== Task requirements ==
From the listing below, reproduce word for word the part that opens with the line containing "N 3.091 0.964 12.4" and closes with the line containing "Ga 5.667 6.209 14.873"; reproduce nothing else.

==== Data excerpts

Relaxed structures from a DFT study of the reaction Hf(NMe2)4 → Hf(NMe2)3* + NMe2* (dissociative adsorption) on bare GaN(10-10)

They can include metastable forms and reference structures, such as a clean host or a free molecule. Learned potentials proposed many of the starting structures, and made any amorphous part.

A slab (48 Ga and 48 N atoms), relaxed in r2SCAN+rVV10 with the first 48 atoms held:
96
Lattice="10.8451 0 0 -4.9375 9.0948 0 0 0 30" pbc="T T F"
N 8.517 0.959 6
N 0.464 2.475 6
N 3.256 3.991 6
N 6.048 5.507 6
N -2.005 7.022 6
N 0.787 8.538 6
Ga 1.319 0.9 6.248
Ga 4.111 2.416 6.248
Ga 6.903 3.932 6.249
Ga -1.15 5.448 6.248
Ga 1.642 6.963 6.248
Ga 4.434 8.479 6.248
Ga 6.825 0.746 6.797
Ga -1.228 2.262 6.797
Ga 1.564 3.777 6.797
Ga 4.356 5.293 6.797
Ga -3.697 6.809 6.797
Ga -0.904 8.325 6.797
N 3.105 0.939 6.881
N 5.897 2.455 6.882
N -2.155 3.97 6.882
N 0.637 5.486 6.881
N 3.429 7.002 6.881
N -4.624 8.518 6.881
N 7.118 0.207 8.729
N -0.935 1.723 8.729
N 1.857 3.238 8.729
N 4.649 4.754 8.729
N -3.404 6.27 8.729
N -0.612 7.786 8.729
Ga -0.011 0.02 8.779
Ga 2.781 1.536 8.779
Ga 5.574 3.052 8.779
Ga -2.48 4.567 8.779
Ga 0.313 6.083 8.779
Ga 3.105 7.599 8.779
N 1.699 0.199 9.649
Ga 8.215 1.515 9.622
N 4.491 1.715 9.649
Ga 0.163 3.03 9.622
N 7.283 3.232 9.65
Ga 2.955 4.546 9.622
N -0.77 4.747 9.649
Ga 5.747 6.062 9.622
N 2.023 6.262 9.649
Ga -2.306 7.577 9.622
N 4.815 7.778 9.649
Ga 0.486 9.093 9.622
Ga 1.396 0.757 11.509
N 8.518 0.957 11.48
Ga 4.189 2.273 11.509
N 0.465 2.473 11.48
Ga 6.981 3.788 11.51
N 3.257 3.989 11.48
Ga -1.072 5.305 11.509
N 6.049 5.505 11.48
Ga 1.72 6.82 11.509
N -2.004 7.02 11.479
Ga 4.512 8.336 11.508
N 0.789 8.536 11.48
Ga 6.807 0.779 12.348
Ga -1.246 2.295 12.348
Ga 1.546 3.811 12.347
Ga 4.339 5.327 12.347
Ga -3.714 6.843 12.348
Ga -0.923 8.358 12.347
N 3.091 0.964 12.4
N 5.884 2.48 12.4
N -2.169 3.997 12.4
N 0.622 5.512 12.4
N 3.414 7.028 12.4
N -4.639 8.544 12.4
N 7.132 0.181 14.243
N -0.921 1.697 14.243
N 1.87 3.214 14.243
N 4.663 4.729 14.243
N -3.39 6.246 14.242
N -0.599 7.759 14.243
Ga 2.797 1.506 14.334
Ga 5.59 3.021 14.333
Ga -2.462 4.538 14.333
Ga 0.33 6.053 14.333
Ga 3.121 7.569 14.333
Ga -4.932 9.085 14.333
Ga 5.345 0.142 14.874
Ga 8.137 1.659 14.875
Ga 0.083 3.176 14.873
Ga 2.876 4.692 14.874
Ga 5.667 6.209 14.873
Ga -2.386 7.724 14.873
N 1.697 0.202 15.13
N 4.49 1.716 15.13
N 7.283 3.234 15.128
N -0.77 4.75 15.13
N 2.021 6.266 15.13
N 4.813 7.782 15.129

A slab (8 C, 48 Ga, 24 H, 1 Hf and 52 N atoms), relaxed in r2SCAN+rVV10 with the first 48 atoms held:
133
Lattice="10.8451 0 0 -4.9375 9.0948 0 0 0 30" pbc="T T F"
N 8.517 0.959 6
N 0.464 2.475 6
N 3.256 3.991 6
N 6.048 5.507 6
N -2.005 7.022 6
N 0.787 8.538 6
Ga 1.319 0.9 6.248
Ga 4.111 2.416 6.248
Ga 6.903 3.932 6.249

Relaxed structures: AlAs

In AlAs, one Al atom in 27 was replaced by Nb, Re or Ir. All runs used one cell of 54 atoms, in which the atoms and the lattice relaxed.

AlAs (F-43m), relaxed in SOGGA11 (VASP):
{"group": "F-43m", "cell": {"a": 5.67}, "sites": [["Al", "4a", 0, 0, 0], ["As", "4d", 0.25, 0.25, 0.75]]}

AlAs (F-43m), relaxed in TPSSh (VASP):
{"group": "F-43m", "cell": {"a": 5.692}, "sites": [["Al", "4a", 0, 0, 0], ["As", "4d", 0.25, 0.25, 0.75]]}

Nb substituting for Al in AlAs (F-43m), 1 in 27, spin-polarized, relaxed in r2SCAN (our DFT code):
{"group": "F-43m", "cell": {"a": 17.075}, "sites": [["Al", "16e", 0.1665, 0.1665, 0.3335], ["Al", "16e", 0.1666, 0.1666, 0.6666], ["Al", "24f", 0, 0, 0.3333], ["Al", "48h", 0.0002, 0.1675, 0.8325], ["As", "4d", 0.25, 0.25, 0.75], ["As", "16e", 0.0833, 0.0833, 0.4167], ["As", "16e", 0.0862, 0.0862, 0.0862], ["As", "24g", 0.0836, 0.25, 0.25], ["As", "48h", 0.0834, 0.0834, 0.7499], ["Nb", "4a", 0, 0, 0]]}

Nb substituting for Al in AlAs (F-43m), 1 in 27, spin-polarized, relaxed in PBEsol (our DFT code):
{"group": "F-43m", "cell": {"a": 17.057}, "sites": [["Al", "16e", 0.1665, 0.1665, 0.3335], ["Al", "16e", 0.1666, 0.1666, 0.6666], ["Al", "24f", 0, 0, 0.3333], ["Al", "48h", 0.0003, 0.1674, 0.8326], ["As", "4d", 0.25, 0.25, 0.75], ["As", "16e", 0.0833, 0.0833, 0.4167], ["As", "16e", 0.0854, 0.0854, 0.0854], ["As", "24g", 0.0836, 0.25, 0.25], ["As", "48h", 0.0834, 0.0834, 0.7499], ["Nb", "4a", 0, 0, 0]]}

Nb substituting for Al in AlAs (F-43m), 1 in 27, spin-polarized, relaxed in SOGGA11 (VASP):
{"group": "F-43m", "cell": {"a": 17.033}, "sites": [["Al", "16e", 0.1664, 0.1664, 0.3336], ["Al", "16e", 0.1667, 0.1667, 0.6667], ["Al", "24f", 0, 0, 0.3336], ["Al", "48h", 0.0008, 0.1677, 0.8323], ["As", "4d", 0.25, 0.25, 0.75], ["As", "16e", 0.0832, 0.0832, 0.4168], ["As", "16e", 0.0855, 0.0855, 0.0855], ["As", "24g", 0.0839, 0.25, 0.25], ["As", "48h", 0.0833, 0.0833, 0.7497], ["Nb", "4a", 0, 0, 0]]}

Nb substituting for Al in AlAs (F-43m), 1 in 27, spin-polarized, relaxed in r2SCAN+D3(BJ)-ATM (our DFT code):
{"group": "F-43m", "cell": {"a": 17.014}, "sites": [["Al", "16e", 0.1665, 0.1665, 0.3335], ["Al", "16e", 0.1666, 0.1666, 0.6666], ["Al", "24f", 0, 0, 0.3333], ["Al", "48h", 0.0002, 0.1675, 0.8325], ["As", "4d", 0.25, 0.25, 0.75], ["As", "16e", 0.0833, 0.0833, 0.4167], ["As", "16e", 0.0863, 0.0863, 0.0863], ["As", "24g", 0.0836, 0.25, 0.25], ["As", "48h", 0.0834, 0.0834, 0.7499], ["Nb", "4a", 0, 0, 0]]}

Nb substituting for Al in AlAs (F-43m), 1 in 27, spin-polarized, relaxed in HSE06 (VASP):
{"group": "F-43m", "cell": {"a": 17.071}, "sites": [["Al", "16e", 0.1666, 0.1666, 0.3334], ["Al", "16e", 0.1666, 0.1666, 0.6666], ["Al", "24f", 0, 0, 0.3333], ["Al", "48h", 0.0002, 0.1675, 0.8325], ["As", "4d", 0.25, 0.25, 0.75], ["As", "16e", 0.0833, 0.0833, 0.4167], ["As", "16e", 0.0862, 0.0862, 0.0862], ["As", "24g", 0.0836, 0.25, 0.25], ["As", "48h", 0.0834, 0.0834, 0.7499], ["Nb", "4a", 0, 0, 0]]}

Nb substituting for Al in AlAs (F-43m), 1 in 27, spin-polarized, relaxed in TPSSh (VASP):
{"group": "F-43m", "cell": {"a": 17.111}, "sites": [["Al", "16e", 0.1665, 0.1665, 0.3335], ["Al", "16e", 0.1666, 0.1666, 0.6666], ["Al", "24f", 0, 0, 0.3333], ["Al", "48h", 0.0002, 0.1675, 0.8325], ["As", "4d", 0.25, 0.25, 0.75], ["As", "16e", 0.0833, 0.0833, 0.4167], ["As", "16e", 0.0862, 0.0862, 0.0862], ["As", "24g", 0.0835, 0.25, 0.25], ["As", "48h", 0.0834, 0.0834, 0.7499], ["Nb", "4a", 0, 0, 0]]}

Re substituting for Al in AlAs (F-43m), 1 in 27, relaxed in r2SCAN (our DFT code):
{"group": "F-43m", "cell": {"a": 17.037}, "sites": [["Al", "16e", 0.1666, 0.1666, 0.3334], ["Al", "16e", 0.1667, 0.1667, 0.6667], ["Al", "24f", 0, 0, 0.3333], ["Al", "48h", 0.0006, 0.1668, 0.8332], ["As", "4d", 0.25, 0.25, 0.75], ["As", "16e", 0.0819, 0.0819, 0.0819], ["As", "16e", 0.0833, 0.0833, 0.4167], ["As", "24g", 0.0835, 0.25, 0.25], ["As", "48h", 0.0834, 0.0834, 0.7497], ["Re", "4a", 0, 0, 0]]}

Re substituting for Al in AlAs (F-43m), 1 in 27, relaxed in PBEsol (our DFT code):
{"group": "F-43m", "cell": {"a": 17.023}, "sites": [["Al", "16e", 0.1665, 0.1665, 0.3335], ["Al", "16e", 0.1667, 0.1667, 0.6667], ["Al", "24f", 0, 0, 0.3333], ["Al", "48h", 0.0007, 0.1667, 0.8333], ["As", "4d", 0.25, 0.25, 0.75], ["As", "16e", 0.0812, 0.0812, 0.0812], ["As", "16e", 0.0833, 0.0833, 0.4167], ["As", "24g", 0.0836, 0.25, 0.25], ["As", "48h", 0.0834, 0.0834, 0.7497], ["Re", "4a", 0, 0, 0]]}

Re substituting for Al in AlAs (F-43m), 1 in 27, relaxed in SOGGA11 (VASP):
{"group": "F-43m", "cell": {"a": 17.008}, "sites": [["Al", "16e", 0.1664, 0.1664, 0.3336], ["Al", "16e", 0.1667, 0.1667, 0.6667], ["Al", "24f", 0, 0, 0.3335], ["Al", "48h", 0.0008, 0.167, 0.833], ["As", "4d", 0.25, 0.25, 0.75], ["As", "16e", 0.0822, 0.0822, 0.0822], ["As", "16e", 0.0833, 0.0833, 0.4167], ["As", "24g", 0.0837, 0.25, 0.25], ["As", "48h", 0.0833, 0.0833, 0.7497], ["Re", "4a", 0, 0, 0]]}

Re substituting for Al in AlAs (F-43m), 1 in 27, relaxed in r2SCAN+D3(BJ)-ATM (our DFT code):
{"group": "F-43m", "cell": {"a": 16.976}, "sites": [["Al", "16e", 0.1665, 0.1665, 0.3335], ["Al", "16e", 0.1667, 0.1667, 0.6667], ["Al", "24f", 0, 0, 0.3333], ["Al", "48h", 0.0006, 0.1668, 0.8332], ["As", "4d", 0.25, 0.25, 0.75], ["As", "16e", 0.082, 0.082, 0.082], ["As", "16e", 0.0833, 0.0833, 0.4167], ["As", "24g", 0.0835, 0.25, 0.25], ["As", "48h", 0.0834, 0.0834, 0.7498], ["Re", "4a", 0, 0, 0]]}

Re substituting for Al in AlAs (F-43m), 1 in 27, relaxed in HSE06 (VASP):
{"group": "F-43m", "cell": {"a": 17.03}, "sites": [["Al", "16e", 0.1666, 0.1666, 0.3334], ["Al", "16e", 0.1667, 0.1667, 0.6667], ["Al", "24f", 0, 0, "1/3"], ["Al", "48h", 0.0005, 0.1667, 0.8333], ["As", "4d", 0.25, 0.25, 0.75], ["As", "16e", 0.0818, 0.0818, 0.0818], ["As", "16e", 0.0833, 0.0833, 0.4167], ["As", "24g", 0.0835, 0.25, 0.25], ["As", "48h", 0.0834, 0.0834, 0.7498], ["Re", "4a", 0, 0, 0]]}

Re substituting for Al in AlAs (F-43m), 1 in 27, relaxed in TPSSh (VASP):
{"group": "F-43m", "cell": {"a": 17.072}, "sites": [["Al", "16e", 0.1666, 0.1666, 0.3334], ["Al", "16e", 0.1667, 0.1667, 0.6667], ["Al", "24f", 0, 0, 0.3333], ["Al", "48h", 0.0006, 0.1668, 0.8332], ["As", "4d", 0.25, 0.25, 0.75], ["As", "16e", 0.0819, 0.0819, 0.0819], ["As", "16e", 0.0833, 0.0833, 0.4167], ["As", "24g", 0.0835, 0.25, 0.25], ["As", "48h", 0.0834, 0.0834, 0.7498], ["Re", "4a", 0, 0, 0]]}

Ir substituting for Al in AlAs (F-43m), 1 in 27, spin-polarized, relaxed in r2SCAN (our DFT code):
{"group": "F-43m", "cell": {"a": 17.023}, "sites": [["Al", "16e", 0.1666, 0.1666, 0.3334], ["Al", "16e", 0.1667, 0.1667, 0.6667], ["Al", "24f", 0, 0, 0.3334], ["Al", "48h", 0.0006, 0.1664, 0.8336], ["As", "4d", 0.25, 0.25, 0.75], ["As", "16e", 0.0815, 0.0815, 0.0815], ["As", "16e", 0.0833, 0.0833, 0.4167], ["As", "24g", 0.0835, 0.25, 0.25], ["As", "48h", 0.0833, 0.0833, 0.7499], ["Ir", "4a", 0, 0, 0]]}

Ir substituting for Al in AlAs (F-43m), 1 in 27, spin-polarized, relaxed in PBEsol (our DFT code):
{"group": "F-43m", "cell": {"a": 17.01}, "sites": [["Al", "16e", 0.1666, 0.1666, 0.3334], ["Al", "16e", 0.1667, 0.1667, 0.6667], ["Al", "24f", 0, 0, 0.3334], ["Al", "48h", 0.0005, 0.1663, 0.8337], ["As", "4d", 0.25, 0.25, 0.75], ["As", "16e", 0.081, 0.081, 0.081], ["As", "16e", 0.0833, 0.0833, 0.4167], ["As", "24g", 0.0835, 0.25, 0.25], ["As", "48h", 0.0833, 0.0833, 0.7499], ["Ir", "4a", 0, 0, 0]]}

Ir substituting for Al in AlAs (F-43m), 1 in 27, spin-polarized, relaxed in SOGGA11 (VASP):
{"group": "F-43m", "cell": {"a": 16.992}, "sites": [["Al", "16e", 0.1666, 0.1666, 0.3334], ["Al", "16e", 0.1667, 0.1667, 0.6667], ["Al", "24f", 0, 0, 0.3335], ["Al", "48h", 0.0006, 0.1663, 0.8337], ["As", "4d", 0.25, 0.25, 0.75], ["As", "16e", 0.0814, 0.0814, 0.0814], ["As", "16e", 0.0833, 0.0833, 0.4167], ["As", "24g", 0.0835, 0.25, 0.25], ["As", "48h", 0.0832, 0.0832, 0.7499], ["Ir", "4a", 0, 0, 0]]}

Ir substituting for Al in AlAs (F-43m), 1 in 27, spin-polarized, relaxed in r2SCAN+D3(BJ)-ATM (our DFT code):
{"group": "F-43m", "cell": {"a": 16.962}, "sites": [["Al", "16e", 0.1666, 0.1666, 0.3334], ["Al", "16e", 0.1667, 0.1667, 0.6667], ["Al", "24f", 0, 0, 0.3334], ["Al", "48h", 0.0006, 0.1664, 0.8336], ["As", "4d", 0.25, 0.25, 0.75], ["As", "16e", 0.0816, 0.0816, 0.0816], ["As", "16e", 0.0833, 0.0833, 0.4167], ["As", "24g", 0.0835, 0.25, 0.25], ["As", "48h", 0.0833, 0.0833, 0.7499], ["Ir", "4a", 0, 0, 0]]}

========

== Response to the exercise ==
N 3.091 0.964 12.4
N 5.884 2.48 12.4
N -2.169 3.997 12.4
N 0.622 5.512 12.4
N 3.414 7.028 12.4
N -4.639 8.544 12.4
N 7.132 0.181 14.243
N -0.921 1.697 14.243
N 1.87 3.214 14.243
N 4.663 4.729 14.243
N -3.39 6.246 14.242
N -0.599 7.759 14.243
Ga 2.797 1.506 14.334
Ga 5.59 3.021 14.333
Ga -2.462 4.538 14.333
Ga 0.33 6.053 14.333
Ga 3.121 7.569 14.333
Ga -4.932 9.085 14.333
Ga 5.345 0.142 14.874
Ga 8.137 1.659 14.875
Ga 0.083 3.176 14.873
Ga 2.876 4.692 14.874
Ga 5.667 6.209 14.873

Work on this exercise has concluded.